* **Instructions to follow**:
Go over the listing below line by line, and return each one holding the string "OMat".

* **Given data**:

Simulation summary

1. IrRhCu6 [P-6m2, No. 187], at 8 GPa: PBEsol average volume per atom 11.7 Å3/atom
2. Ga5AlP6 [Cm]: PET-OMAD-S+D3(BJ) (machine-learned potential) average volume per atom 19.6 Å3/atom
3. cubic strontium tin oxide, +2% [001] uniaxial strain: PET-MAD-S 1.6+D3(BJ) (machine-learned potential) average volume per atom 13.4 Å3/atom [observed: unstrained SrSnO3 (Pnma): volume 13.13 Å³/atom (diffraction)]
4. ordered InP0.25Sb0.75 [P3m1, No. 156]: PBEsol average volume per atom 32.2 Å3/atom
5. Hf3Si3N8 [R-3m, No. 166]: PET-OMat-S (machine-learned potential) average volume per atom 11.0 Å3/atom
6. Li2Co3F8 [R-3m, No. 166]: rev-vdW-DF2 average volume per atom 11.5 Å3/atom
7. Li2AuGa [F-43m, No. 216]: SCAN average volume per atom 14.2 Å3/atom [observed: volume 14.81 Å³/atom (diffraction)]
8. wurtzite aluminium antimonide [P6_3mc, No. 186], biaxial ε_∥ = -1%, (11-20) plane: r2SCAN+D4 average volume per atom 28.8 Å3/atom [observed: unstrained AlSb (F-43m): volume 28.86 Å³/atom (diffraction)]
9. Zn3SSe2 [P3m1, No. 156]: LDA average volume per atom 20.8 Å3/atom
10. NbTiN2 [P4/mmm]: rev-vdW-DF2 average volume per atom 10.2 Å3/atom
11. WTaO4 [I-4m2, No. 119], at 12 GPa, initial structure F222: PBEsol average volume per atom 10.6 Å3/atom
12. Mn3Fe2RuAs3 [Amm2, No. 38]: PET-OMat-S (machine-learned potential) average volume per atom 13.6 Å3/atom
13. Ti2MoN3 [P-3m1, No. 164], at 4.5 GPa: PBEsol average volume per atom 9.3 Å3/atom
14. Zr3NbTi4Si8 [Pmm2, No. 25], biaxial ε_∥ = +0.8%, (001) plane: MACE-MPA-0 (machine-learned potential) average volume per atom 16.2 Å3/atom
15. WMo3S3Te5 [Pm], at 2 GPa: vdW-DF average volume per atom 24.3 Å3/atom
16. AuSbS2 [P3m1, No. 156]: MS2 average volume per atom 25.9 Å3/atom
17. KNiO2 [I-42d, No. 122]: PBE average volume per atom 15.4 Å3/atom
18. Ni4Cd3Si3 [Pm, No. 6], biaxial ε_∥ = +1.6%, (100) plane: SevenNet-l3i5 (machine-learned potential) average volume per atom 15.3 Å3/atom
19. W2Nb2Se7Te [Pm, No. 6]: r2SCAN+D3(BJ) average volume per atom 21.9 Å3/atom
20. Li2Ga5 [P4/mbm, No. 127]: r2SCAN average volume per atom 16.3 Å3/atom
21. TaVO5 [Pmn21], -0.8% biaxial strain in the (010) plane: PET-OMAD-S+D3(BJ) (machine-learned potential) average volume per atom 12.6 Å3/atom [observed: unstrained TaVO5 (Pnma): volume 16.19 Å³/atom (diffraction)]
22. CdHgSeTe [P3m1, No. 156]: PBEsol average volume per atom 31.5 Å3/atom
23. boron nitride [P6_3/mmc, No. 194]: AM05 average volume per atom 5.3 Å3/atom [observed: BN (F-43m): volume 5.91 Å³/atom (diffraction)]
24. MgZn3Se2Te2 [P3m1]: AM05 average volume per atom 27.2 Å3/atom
---
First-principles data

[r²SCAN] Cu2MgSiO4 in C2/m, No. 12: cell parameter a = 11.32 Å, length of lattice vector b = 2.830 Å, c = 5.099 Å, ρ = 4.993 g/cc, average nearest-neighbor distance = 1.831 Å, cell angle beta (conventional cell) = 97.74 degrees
* * *
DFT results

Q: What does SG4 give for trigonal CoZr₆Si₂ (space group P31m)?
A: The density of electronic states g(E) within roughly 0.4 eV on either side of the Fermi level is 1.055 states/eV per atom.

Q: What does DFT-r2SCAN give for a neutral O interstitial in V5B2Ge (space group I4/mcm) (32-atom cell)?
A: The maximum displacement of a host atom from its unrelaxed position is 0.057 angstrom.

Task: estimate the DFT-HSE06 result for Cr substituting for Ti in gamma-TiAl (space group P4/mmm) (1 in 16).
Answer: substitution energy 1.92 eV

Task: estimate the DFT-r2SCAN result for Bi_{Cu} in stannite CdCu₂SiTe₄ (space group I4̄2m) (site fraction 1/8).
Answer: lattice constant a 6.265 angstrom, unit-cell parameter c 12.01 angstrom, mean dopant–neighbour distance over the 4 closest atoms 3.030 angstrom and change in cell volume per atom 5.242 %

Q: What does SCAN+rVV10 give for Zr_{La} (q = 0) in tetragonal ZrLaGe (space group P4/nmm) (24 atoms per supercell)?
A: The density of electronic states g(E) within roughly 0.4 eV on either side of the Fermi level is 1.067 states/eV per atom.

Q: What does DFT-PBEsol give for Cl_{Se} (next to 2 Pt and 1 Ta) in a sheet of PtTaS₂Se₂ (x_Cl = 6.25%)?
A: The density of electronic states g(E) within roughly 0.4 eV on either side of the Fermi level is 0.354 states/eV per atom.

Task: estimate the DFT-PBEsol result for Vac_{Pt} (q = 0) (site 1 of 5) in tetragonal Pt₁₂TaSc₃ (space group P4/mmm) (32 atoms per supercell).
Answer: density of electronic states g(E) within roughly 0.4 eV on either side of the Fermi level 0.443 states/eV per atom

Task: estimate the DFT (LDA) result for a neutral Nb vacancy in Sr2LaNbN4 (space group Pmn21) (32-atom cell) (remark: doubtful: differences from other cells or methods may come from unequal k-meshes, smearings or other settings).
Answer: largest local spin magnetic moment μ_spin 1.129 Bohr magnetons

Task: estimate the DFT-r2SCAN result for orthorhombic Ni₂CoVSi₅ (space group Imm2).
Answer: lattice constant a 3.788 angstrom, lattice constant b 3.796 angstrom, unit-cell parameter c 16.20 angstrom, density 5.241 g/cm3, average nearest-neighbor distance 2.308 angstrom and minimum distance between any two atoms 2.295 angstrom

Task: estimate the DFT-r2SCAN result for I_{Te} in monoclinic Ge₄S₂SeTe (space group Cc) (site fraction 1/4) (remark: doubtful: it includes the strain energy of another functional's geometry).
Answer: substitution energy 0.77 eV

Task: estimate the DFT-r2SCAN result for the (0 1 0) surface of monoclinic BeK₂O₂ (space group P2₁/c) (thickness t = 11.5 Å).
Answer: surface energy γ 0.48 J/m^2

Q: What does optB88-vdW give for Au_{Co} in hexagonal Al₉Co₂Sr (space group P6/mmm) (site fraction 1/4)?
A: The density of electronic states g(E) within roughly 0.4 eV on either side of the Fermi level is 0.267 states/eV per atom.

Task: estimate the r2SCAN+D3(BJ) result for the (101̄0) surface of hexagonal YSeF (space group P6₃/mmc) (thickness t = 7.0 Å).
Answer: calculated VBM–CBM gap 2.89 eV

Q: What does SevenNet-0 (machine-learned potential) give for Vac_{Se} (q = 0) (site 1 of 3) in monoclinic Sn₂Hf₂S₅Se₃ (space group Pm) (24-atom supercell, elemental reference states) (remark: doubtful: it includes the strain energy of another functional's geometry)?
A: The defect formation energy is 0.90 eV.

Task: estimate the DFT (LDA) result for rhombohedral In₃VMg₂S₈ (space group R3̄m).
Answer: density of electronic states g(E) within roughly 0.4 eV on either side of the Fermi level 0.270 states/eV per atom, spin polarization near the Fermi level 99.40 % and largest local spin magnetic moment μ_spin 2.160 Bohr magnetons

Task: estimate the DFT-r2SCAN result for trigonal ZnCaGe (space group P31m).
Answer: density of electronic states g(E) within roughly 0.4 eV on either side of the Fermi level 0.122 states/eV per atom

* **Finished exercise**:
5. Hf3Si3N8 [R-3m, No. 166]: PET-OMat-S (machine-learned potential) average volume per atom 11.0 Å3/atom
12. Mn3Fe2RuAs3 [Amm2, No. 38]: PET-OMat-S (machine-learned potential) average volume per atom 13.6 Å3/atom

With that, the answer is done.